Making energy-efficient upgrades not only fights climate change, it reduces your energy bill and can earn you tax credits. Switching to an Energy Star heat pump and hot water heater, for example, can save you around $300 annually. Make sure your attic is well insulated so you can reduce energy consumption by not running your air conditioner as much in the summer. Heat loss is greatest in the attic, so insulating thoroughly will benefit you during colder months as well. To stop drafts, caulk gaps in and around windows and doors and use weatherstripping as necessary.

Adjusting your thermostat even just a degree or two can make a big impact as well. In peak summer and winter months, carbon emission skyrocket because heating and cooling homes takes so much energy. Compromising a few degrees in those seasons can help reduce both emissions and energy costs. Make even greater adjustments during the hours you’re away from home so energy isn’t wasted heating or cooling empty space. Consider adjusting the house temperature by 10 degrees when you’re out; today’s smart thermostats can return temps to normal before you get back.

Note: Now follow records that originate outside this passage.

Compound; Space group; System; Method; Remark; Result
SrTa4O11; P6322; Se substituting for O (site 2 of 3), 1 in 22; r²SCAN; -; substitutional energy 5.32 eV
Ga₃Al₂NP₄ (010) surface; Cm; d_slab = 7.5 Å; HSE06; -; "average nearest-neighbor distance 2.150 angstrom; slab thickness between the outermost nuclei 6.240 angstrom; shortest nearest-neighbor distance 1.801 angstrom"
HgZn₄SeTe₄ (112̄0) surface; R3m; d_slab = 6.4 Å; WC; -; IP 5.34 eV
ScInN₂; Pm; indium-site gallium (Ga_In) (site 1 of 3), 1 out of 6; mBJ; -; "calculated widest band gap in the vicinity of the Fermi level 2.397 eV; calculated HOMO-LUMO gap 2.397 eV"
plutonium ditelluride (100) surface; P4/nmm; d_slab = 10.9 Å; PBEsol; -; total magnetic moment per atom 1.61 μ_B/atom
silver aluminum selenide; P3m1; -; r²SCAN; -; "lattice parameter a 3.722 angstrom; cell length c 7.135 angstrom"
HoSF (100) surface; P4/nmm; d_slab = 3.7 Å; r²SCAN; -; IP 6.64 eV
MgZnO2; Pmmn; (100) surface, 7.5 Å film; PBEsol; -; IP 4.76 eV
Zr₃TaSi₂ (110) surface; Fmm2; d_slab = 4.5 Å; r²SCAN; -; specific surface energy 2.14 J/m2
Sc₅Ga₂Si; Fmmm; neutral vacant scandium site (Va_Sc) (11-fold site), 32-atom supercell, elemental reference states; r2SCAN+D3(BJ)-ATM; -; ΔE_f 2.24 eV
RbScO₂; I4̄2d; -; SevenNet-0 (machine-learned potential); -; frequency of the lowest Γ-point optical mode (negative values denote imaginary frequencies) 65.65 cm^-1
ZrSnSe₄; P2₁/m; -; LDA; doubtful: it includes the strain energy of another functional's geometry; formation energy -0.84 eV per atom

- TiPdSi2 in P21/m: DFT (PBE) lattice parameter a 4.918 Å, b lattice parameter 3.540 Å, unit-cell parameter c 7.008 Å, D_calc 5.740 g/cc, mean nearest-neighbor separation 2.442 Å, conventional-cell β 93.77 deg
- In7Sb7S7P2Te12 in R3, far pair: PBEsol+D3 (remark: doubtful: it includes the strain energy of another functional's geometry) binding energy E_b of the defect pair (negative for attraction) 0.397 eV
- FeB-type TiSi, (100) slab, 9.8 Å film: DFT-LDA electronic density of states near the Fermi level (within about 0.2 eV) 0.586 states/eV per atom
- 4H-SiC in P63mc, (10-10) surface, 10.7 Å film, hydrogen-capped: DFT-LDA EA 2.60 eV
- bcc Tl, (111) slab, 16.1 Å film: DFT (PBE) (remark: doubtful) electronic density of states near the Fermi level (within about 0.2 eV) 0.313 states/eV per atom
- TaN in P63/mmc, (10-10) slab, 5.0 Å film: vdW-DF-C09 work function φ 4.22 eV; vs experimental value: TaN (phase not stated): work function = 4.3 eV (film, approximate, gate metal)
- TaNbN in P4/nmm, neutral vacant Ta site, 24-atom cell, from the pure elements: DFT (PBE) formation energy E_f 2.00 eV
- Ru3Ga in I4/mmm, (100) slab, 7.4 Å film: DFT-LDA electronic density of states near the Fermi level (within about 0.2 eV) 1.437 states/eV per atom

3. Use Sustainable Landscaping Practices

There are countless ways to care for your landscaping in a way that also cares for the environment. Use organic mulch around trees, flower beds, and other landscaped areas to prevent the need for harmful weed-killing chemicals. Mulch provides a natural barrier that prevents weeds from growing. Use rain barrels to collect rainfall and use it to water your garden. Help the declining bee population by planting flowers that will attract pollinators like bees and butterflies.

Lawns are not naturally eco-friendly, since turf grasses are not typically native grasses. You may decide to let more native plants decorate your yard. Some homeowners choose to downsize and convert their lawns to permeable hardscapes. This method allows for water to seep into the soil, preventing runoff. Creating lawns and landscape areas that control erosion prevents wastewater pollution and maximizes the use of rainwater.

4. Engage Your Community

A great resource that all homeowners have in fighting climate change is their neighbors! Spreading the word about your personal efforts can influence others. Team up with neighbors to swap ideas on how to make your homes more energy efficient. If possible, commute with co-workers to reduce carbon emissions from automobiles. Sharing food from your respective gardens is a great way to not only eat healthy, but also cut back on some trips to the grocery store.

When it comes to shopping for food, buy local. Find grocers that offer sustainably sourced meat and produce from nearby areas. This can help cut back on the massive amount of emissions produced by transportation at big box retailers. Also, plant trees! Not only do trees reduce carbon dioxide in the air, they provide excellent shade that can help reduce your energy costs.

These are just some of the practical ways you can play your part in combating climate change. It’s also key to know what your local lawmakers are doing. What policies are they supporting to help reduce carbon emissions? What are they doing to provide more affordable ways for homeowners to save energy? Be informed on climate action taking place locally, nationally, and globally and do your part to push for change.